Orthogonal gradient to input image

Hi,

assuming I have computed the gradient of a loss of a neural network wrt an image of say shape (3, 224, 224), how do I then compute the corresponding orthogonal gradient?

Thanks!

Hi Alex!

Think of your image and its gradient as both being vectors of length 3 * 224 * 224.

gradient - dot (gradient, image) * image / |image|**2 is the component
of gradient that is orthogonal to image (where dot() indicates the “dot” or inner
product between the two vectors gradient and image and |image| is the norm
or length of the vector image).

Best.

K. Frank

Hi Frank, thanks for your reply!
Let me write it in psudocode to make sure I understand:

import torch

# define random image
img = torch.rand(3, 224, 224)
img = img.requires_grad_(True)

# compute the loss
loss = Net(img)
loss.backward()

# store grad
img_grad = img.grad

# view(-1) to transform into vectors of size 3 * 224 * 224
orth_vector = img_grad.view(-1) - \
              img_grad.view(-1) @ img.view(-1) * img.view(-1) / (img.view(-1).norm() ** 2)

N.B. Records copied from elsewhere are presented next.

Simulation summary

Calculations on ZrCdF6 in P-31c, #163 (at the lattice parameters of ZnZrF6) with HSE06 yield a calculated smallest direct gap of 8.108 eV.
With WC, we obtain for Be2BO3H in R-3c (+3% biaxial strain in the (0001) plane) a calculated smallest direct gap of 6.289 eV.
With HSE06+D3(BJ), we obtain for SiCl2F3I in Cmce a calculated smallest direct gap of 3.831 eV and a hole mass (harmonic mean over directions) of 1.331 m_e.
Calculations on Tl2PtF6 in P-3m1, #164 (under uniaxial strain of +1.5% in the [1-100] direction) with HSE06 yield a calculated smallest direct gap of 3.950 eV and a median energy of the optical transitions of 8.565 eV.
Calculations on delafossite YCuO2 in R-3m (-1.2% biaxial strain in the (10-10) plane) with GW (G₀W₀@PBE) yield a calculated smallest direct gap of 3.819 eV.
Calculations on CuLi2SbS4 in Pc, #7 (under biaxial strain of -2% in the (001) plane) with Hartree-Fock yield a calculated smallest direct gap of 8.937 eV.
Calculations on GeTiO3 in P4mm, #99 (pressurized to 12 GPa) with SCAN yield a calculated smallest direct gap of 2.710 eV.
Calculations on ZnCu2GeSe4 in Pmn2_1, #31 (+1.6% (100) biaxial strain, out-of-plane dimension fixed) with HSE06 yield a calculated smallest direct gap of 0.863 eV. Experiment gives unstrained ZnCu2GeSe4 (I-4) a band gap of 1.38 eV (powder, diffuse reflectance).
With HSE06@PBE, we obtain for Cs3Cl2Br in P-3m1, #164 a calculated smallest direct gap of 5.820 eV.
Calculations on Ag6AsPS6 in R3, #146 (pressurized to 1 GPa) with PBEsol yield a calculated smallest direct gap of 1.355 eV.
With HSE06, we obtain for Ta2HgO6 in P4_2/mnm, #136 (+3% (001) biaxial strain, out-of-plane dimension fixed) a calculated smallest direct gap of 3.518 eV, an energy relative to the unstrained cell of 27.22 meV/atom and a mean in-plane stress, positive in tension of 11.07 GPa.
With HSE06, we obtain for Pb4STe3 in P4/mmm, #123 (ε = +2% along [001], all other strain components zero) a calculated smallest direct gap of 0.576 eV, an energy relative to the unstrained cell of 4.336 meV/atom and a uniaxial stress, positive in tension of 2.041 GPa.
Calculations on HfPbNa2Se4 in P2/m, #10 with r²SCAN yield a calculated smallest direct gap of 0.801 eV.
With HSE06, we obtain for Zn5MgSiO8 in Immm, #71 a calculated smallest direct gap of 3.538 eV and a median energy of the optical transitions of 12.00 eV.
With HSE03, we obtain for C6H6IP in P2_1/m, #11 (under uniaxial strain of -1.6% in the [010] direction) a calculated smallest direct gap of 3.621 eV.
Calculations on Cd3HgS2Se2 in R3m with r2SCAN0 yield a calculated smallest direct gap of 1.969 eV.
With PBEsol0, we obtain for Ba4Al6O12Te in I-43m a calculated smallest direct gap of 4.301 eV.
Calculations on In6WO12 in R-3 (+3.6% uniaxial strain along [0001], other dimensions held) with HSE06@PBE yield a calculated smallest direct gap of 3.405 eV.
Calculations on In4GaN5 in I-4m2 with HSE12 yield a calculated smallest direct gap of 1.108 eV. Experiment gives Ga0.2In0.8N (alloy, P63mc) a band gap of 0.98 eV (film, 10 K, photoluminescence).
Calculations on Ge3Si3N8 in P-6, #174 with HSE06 yield a calculated smallest direct gap of 4.942 eV.
Calculations on LiNbO3-type SnZnO3 (under uniaxial strain of +2.4% in the [1-100] direction) with DSH yield a calculated smallest direct gap of 3.951 eV. In the lab, unstrained SnZnO3 (R3c) shows a band gap of 3.4 eV.
With HSE06, we obtain for Zn4Mg4TeSSe6 in Cm, #8 a calculated smallest direct gap of 2.354 eV.
Calculations on BiScPb2O6 in R-3, #148 with HSE06 yield a calculated smallest direct gap of 2.830 eV and a hole mass (harmonic mean over directions) of 1.160 m_e.
With HSE06, we obtain for Ti7HfO16 in P1, #1 (under uniaxial strain of +1% in the [001] direction) a calculated smallest direct gap of 3.948 eV.
Calculations on ZnHgO2 in R-3m, #166 (under biaxial strain of -0.8% in the (10-10) plane) with DD-r2SCANH (remark: doubtful: a label or description may not fit the structure that was computed) yield a calculated smallest direct gap of 2.897 eV.
Calculations on GaBN2 in P-6m2, #187 with QSGW yield a calculated smallest direct gap of 4.205 eV.
With WC, we obtain for TaLiTe2 in P6_3/mmc, #194 a calculated smallest direct gap of 0.961 eV.
Calculations on Ca2BiTlS5 in Cmc21 (at 6 GPa) with HSE06 yield a calculated smallest direct gap of 1.601 eV.
With HSE06+D3(BJ), we obtain for C20H18 in C2, #5 (pressurized to 1.5 GPa) a calculated smallest direct gap of 4.047 eV.
With HSE06, we obtain for NbScBa2O6 in Amm2, #38 (under biaxial strain of -4.5% in the (010) plane) a calculated smallest direct gap of 2.204 eV.
With sX-LDA, we obtain for K4Na2SbBi in P-6m2 a calculated smallest direct gap of 0.336 eV.
With r²SCAN, we obtain for Zn3Cd2S2Te3 in R3m, #160 (+2% (0001) biaxial strain, out-of-plane dimension fixed) a calculated smallest direct gap of 0.556 eV.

# check they are orthogonal
assert(orth_vector @ img_grad == 0)

I checked and the last assertion isn’t true for something like that. What is wrong in my pseudocode?

I had this idea:

import torch

# define random image
img = torch.rand(1, 3, 224, 224)
img = img.requires_grad_(True)

# compute the loss
loss = Net(img)
loss.backward()

# store grad
img_grad = img.grad

orthonormal_mtx = []
# loop through each channel in the image, so we orthonormalize for 
# each channel independently
for channel in range(3):
   # here I assume we have defined a function that performs
   # gram-schmidt orthonormalization
   orth_matrix = gram_schmidt(img_grad[channel]).unsqueeze(0) # shape (1, 224, 224)

# I can then check that each channel component is orthogonal 
# to the original gradient, for example:
# img_grad[0] @ orth_matrix[0].T will give an Identity matrix
orth_matrix = torch.cat(orth_matrix)  # shape (3, 224, 224)

Cheers!

Hi Alex!

If I understand correctly what you are asking, the problem is that @ is giving you
matrix multiplication, rather than a scalar dot product.

Consider:

>>> import torch
>>> torch.__version__
'2.3.0'
>>> imag = torch.randn (3, 224, 224)
>>> grad = torch.randn (3, 224, 224)
>>> orth = grad - torch.dot (imag.flatten(), grad.flatten()) * imag / imag.norm()**2
>>> (orth * imag).sum()
tensor(0.0006)
>>> ((orth / orth.norm()) * (imag / imag.norm())).sum()
tensor(3.2596e-09)

(which is orthogonality up to expected round-off error).

Best.

K. Frank

1 Like